In keeping with the mission of Open Anthropology to bring the discipline into the public conversation about critical social issues and contemporary policy debates, this edition focuses on violence. In the broadest sense, violence is the exercise of force that inflicts injury or damage. In the world as it currently exists, there is no dearth of illustrations or indicators of violence. News reports in the first two weeks of July 2013, the time of this writing, cover stories that include: the death of Trayvon Martin and the violence of racism in a jury trial in Florida; the torture of solitary confinement; death by drone; bomb attacks in Iraq; malign neglect of the factory floor; and one "view from the victim room," a tiny sample of stories from a tiny sample of English-language press outlets that share one common feature: death, injury, damage was inflicted by force.

These are headline topics that unveil the surface but do not answer important questions about the large territory that is violence. The surface lends itself to easy explanations that I suspect nobody really finds all that convincing or relevant. Some people explain violence with a shrug, "It's human nature, is all" or find blame in an other's culture or belief system, "they are a violent people."
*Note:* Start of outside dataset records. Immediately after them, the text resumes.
Simulation summary

Calculations on the (11-20) facet of YScSe2 (P-3m1) (9.5 Å film) with HSE06 yield a work function of 2.7 eV.
With TM, we obtain for the (100) facet of YAu (Cmcm) (5.5 Å film) a work function of 3.5 eV.
With HSEsol, we obtain for the (100) surface of Au2InSn (Pmmn) (4.2 Å film) (remark: doubtful) a work function of 4.2 eV.
With PBEsol, we obtain for substitutional Al on the Ge site (AlGe) (4-fold site) in a sheet of Ge2Te3 (6.25% Al) a work function of 4.9 eV.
Calculated properties

compound, space group, theory, real part of the dielectric function at 633 nm, Im(ε) at 633 nm
Mg8PtRh2, C2/m, r²SCAN, -6.8, 14
vanadium diselenide (VSe2), C2/m, r²SCAN+rVV10, 4.2, 12
ScHf2AlC, P4/mmm, r²SCAN, 19, 16
Mg3PtRh2, P4/mmm, r²SCAN, -9.7, 15
AuGeSe, Pca2_1, r²SCAN, 4.3, 24
Ga3IrNb2, P6_3/mmc, r²SCAN, 5.4, 22
La2MgPt2Al3, Cm, r²SCAN, -3.2, 21
BaBi4Cl2O6, I4/mmm, r²SCAN+rVV10, 6.3, 1.1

Computed values

compound & system & functional & remark & energy relative to the wurtzite film [meV per formula unit] \\
\hline
Sc-substituted AlN in the layered hexagonal phase, kept flat, with Sc at 16.7% cation-site occupancy & in-plane lattice fixed to that of wurtzite (0001) at +1% biaxial strain, one Al$_{40}$Sc$_{8}$N$_{48}$ special quasirandom structure & r²SCAN+rVV10 & not checked against measurements & 259.3 \\
B-substituted GaN in the layered hexagonal phase, kept flat, with B at 16.7% cation-site occupancy & in-plane lattice fixed to that of wurtzite (0001) at -2% biaxial strain, one Ga$_{40}$B$_{8}$N$_{48}$ special quasirandom structure & DFT (LDA) & not checked against measurements & 481.2 \\
layered hexagonal (held flat) Al0.67Sc0.33N with La on 8.33% of the cation sites & clamped to the wurtzite phase's (0001) plane at +2% biaxial strain, one quasi-random Al28Sc16La4N48 cell & r²SCAN+rVV10 & not checked against measurements & 193.8 \\
Sc-substituted GaN in the layered hexagonal phase, kept flat, with Sc at 8.33% cation-site occupancy & in-plane lattice fixed to that of wurtzite (0001) at +2% biaxial strain, one Ga$_{44}$Sc$_{4}$N$_{48}$ special quasirandom structure & DFT-PBEsol & not checked against measurements & 392.5 \\
Y-substituted Al$_{0.67}$Sc$_{0.33}$N in the layered hexagonal phase, kept flat, with Y at 8.33% cation-site occupancy & in-plane lattice fixed to that of wurtzite (0001) at +1% biaxial strain, one Al$_{28}$Sc$_{16}$Y$_{4}$N$_{48}$ special quasirandom structure & DFT-PBEsol & not checked against measurements & 126.3 \\
La-substituted GaN in the layered hexagonal phase, kept flat, with La at 33.3% cation-site occupancy & in-plane lattice fixed to that of wurtzite (0001) at +1% biaxial strain, one Ga$_{32}$La$_{16}$N$_{48}$ special quasirandom structure & DFT (LDA) & not checked against measurements & 305.4 \\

Computed values

According to HISS, a Mg-on-Hf substitution in baddeleyite-type HfO2 (total spin moment of 1 μB in the +1 charge state and 0 μB in the 0 charge state) (remark: the same atoms are lower as another defect; from an extrapolated curve; such barriers missed their lab check, and real ones can be far lower) has a ΔEb for e⁻ capture (Marcus), initial charge state +1 of 2.30 eV.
crystal, symmetry, case, functional, remark, defect formation enthalpy ΔHf [eV]
LaY4Se5, R-3m, "neutral N interstitial, 30-atom cell, from the pure elements", r2SCAN+SOC, doubtful: it includes the strain energy of another functional's geometry, -1.46
Ga1 Ni6 Ta1, P-6m2, "neutral vacant Ni site (Va_Ni) (site 1 of 2), 24-atom cell, from the pure elements", DFT-r2SCAN, -, 1.62
Al1 As2 Ga3 P2, Pm, "neutral Li in an interstitial position (Li_i), 32-atom cell, from the pure elements", DFT-PBEsol, -, 0.47
Ca2Pt3Cu, R-3m, "neutral Pt-on-Ca antisite, 24-atom cell, from the pure elements", SevenNet-l3i5 (machine-learned potential), -, 1.89
Hf1 Ir1 Rh2, P4/mmm, "neutral O in an interstitial position (O_i), 32-atom cell, from the pure elements", r2SCAN+D3(BJ)-ATM, -, -0.59
Al3 Cu4 Zn1, Pmma, "neutral vacant Zn site (Va_Zn), 32-atom cell, from the pure elements", PET-OMat-S (machine-learned potential), -, 0.85
Al1 Ba1 Ge1, P6_3/mmc, "neutral Ba interstitial (Ba_i), 48-atom cell, from the pure elements", vdW-DF3-opt2, doubtful: it includes the strain energy of another functional's geometry, 1.57
Ge5Si4C, Imm2, "neutral Si vacancy (site 2 of 4), 50-atom cell, from the pure elements", DFT-PBEsol, -, 2.20
Au1 Ge1 Na1, Imm2, "neutral vacant Au site (Va_Au), 24-atom cell, from the pure elements", DFT-r2SCAN, -, 1.33
Au12 Cu1 In3, Amm2, "neutral vacant In site (Va_In) (site 2 of 2), 32-atom cell, from the pure elements", r2SCAN+D3(BJ)-ATM, -, 1.18
SnSi2Ge3, Pm, "neutral Ge-on-Si antisite (site 2 of 4), 24-atom cell, from the pure elements", DFT-r2SCAN, doubtful: it includes the strain energy of another functional's geometry, -0.02
Y2Sc3InN6, P2/m, "neutral N vacancy (next to 1 In, 3 Sc and 2 Y), 24-atom cell, from the pure elements", BLYP, doubtful: it includes the strain energy of another functional's geometry, 3.05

Within mBEEF, In4SiS4 (Cc) (+2% uniaxial strain along [010]) is found to have a calculated electronic band gap of 0.82 eV.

DFT results

hybrid DFT (HSE06) gives Pb3Nb4O13 (R3m) a theoretical lowest direct bandgap of 3.94 eV. r2SCAN+U+rVV10 gives CuF$_{6}$Na$_{3}$ (R-3) a theoretical lowest direct bandgap of 2.61 eV. DFT (r2SCAN) gives Ca$_{2}$LaO$_{6}$Ru (Pc) a theoretical lowest direct bandgap of 1.57 eV. hybrid DFT (HSE06) predicts that Hf$_{2}$Na$_{6}$O$_{7}$ (P-1) has a theoretical lowest direct bandgap of 4.56 eV. HSE06+D3 predicts that Bi$_{3}$S$_{6}$Sb (R3m) has a theoretical lowest direct bandgap of 0.96 eV, a theoretical density of 6.40 g/cm3 and a decomposition energy ΔE$_{d}$ (compound minus competing phases) of 62 meV per atom. hybrid DFT (HSE06) predicts that AlN has a theoretical lowest direct bandgap of 5.62 eV and a theoretical density of 3.28 g/cm3. Measurements on it find a band gap of 6.2 eV (2H, direct) and a density of 3.26 g/cm³ (wurtzite, 300 K). hybrid DFT (HSE06) predicts that hexagonal delafossite CuO$_{2}$Sc has a theoretical lowest direct bandgap of 3.75 eV. Experiment gives CuO2Sc (3-layer polytype, R-3m) an optical gap of 3.88 eV (powder, UV-vis absorption spectra). r2SCANh predicts that CdGeIn$_{2}$N$_{4}$ (I-42m) has a theoretical lowest direct bandgap of 1.08 eV, a theoretical SOC-corrected band gap of 1.08 eV and a theoretical density of 6.89 g/cm3.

Simulation summary

As measured, Sc5Ga3 (P63/mcm) has a = 8.067, c = 6.036 Å (Si3Mn5 type). Calculations on Sc5Ga3 in P63/mcm with BEEF-vdW yield an a of 8.124 angstrom and a c lattice constant of 5.936 angstrom.
Experimentally, SrCl2 (Fm-3m) has a static permittivity of 9.2 (at 3.75 MHz). Calculations on fluorite-type SrCl2 in Fm-3m with r2SCAN+rVV10 yield an ε_s of 7.0.
Calculations on Cr3Ir in Pm-3n with GGA-PBE (remark: in its own antiferromagnetic order) yield a magnetic moment per atom of 0.00 μB/atom.
Calculations on green phase BaTm2CuO5 with PBE+D3 (remark: of the electrons alone, at long wavelengths) yield a refractive index of 2.54 and a refractive index anisotropy (Δn) of 0.545.
In the lab, HgCl2 (Pnma) shows a formation enthalpy of -55 kcal/mol, or -0.795 eV/atom (HgCl2 type, 298 K). With r2SCAN0, we obtain for HgCl2 in Pnma a heat of formation of -0.84 eV atom⁻¹.
As measured, La2O2S (P-3m1) has a volume of 19.70 Å³/atom (diffraction). Calculations on hexagonal La2O2S in P-3m1 with BEEF-vdW yield a cell volume per atom of 20.2 A^3/atom.
When PrAlO3 (R-3c) is measured, the static permittivity is 23 (perovskite, ceramic, at microwave frequency). With HSE06+D3, we obtain for rhombohedral PrAlO3 an ε_s of 21.2.
As measured, Th2S3 (Pnma) has a formation enthalpy of -258.6 kcal/mol (298 K, solution calorimetry). Calculations on Th2S3 in Pnma with BLYP yield a heat of formation of -2.00 eV atom⁻¹.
DFT results

According to PBEsol, Ba2BiTaO6 in Pmm2, #25 (uniaxial [010] strain of -1%) has a calculated band-gap energy of 1.88 eV. In experiments on Ba2BiTaO6 (R-3), the band gap is 3.2 eV (film, 40 nm, optical absorption).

Most anthropologists avoid such totalizing statements that tend to end discussion and erase history and context. Instead, they approach the subject systematically, building and arranging the knowledge they have acquired. Towards that goal, anthropologists and other social scientists have developed labels that differentiate forms of violence, categories that include the spectacular violence of war, genocide, and massacre; the structural violence of unequal social and economic relationships—the violence of racism, sexism, and class inequality; and interpersonal violence—all forms that are understood to be intertwined, interconnected phenomena.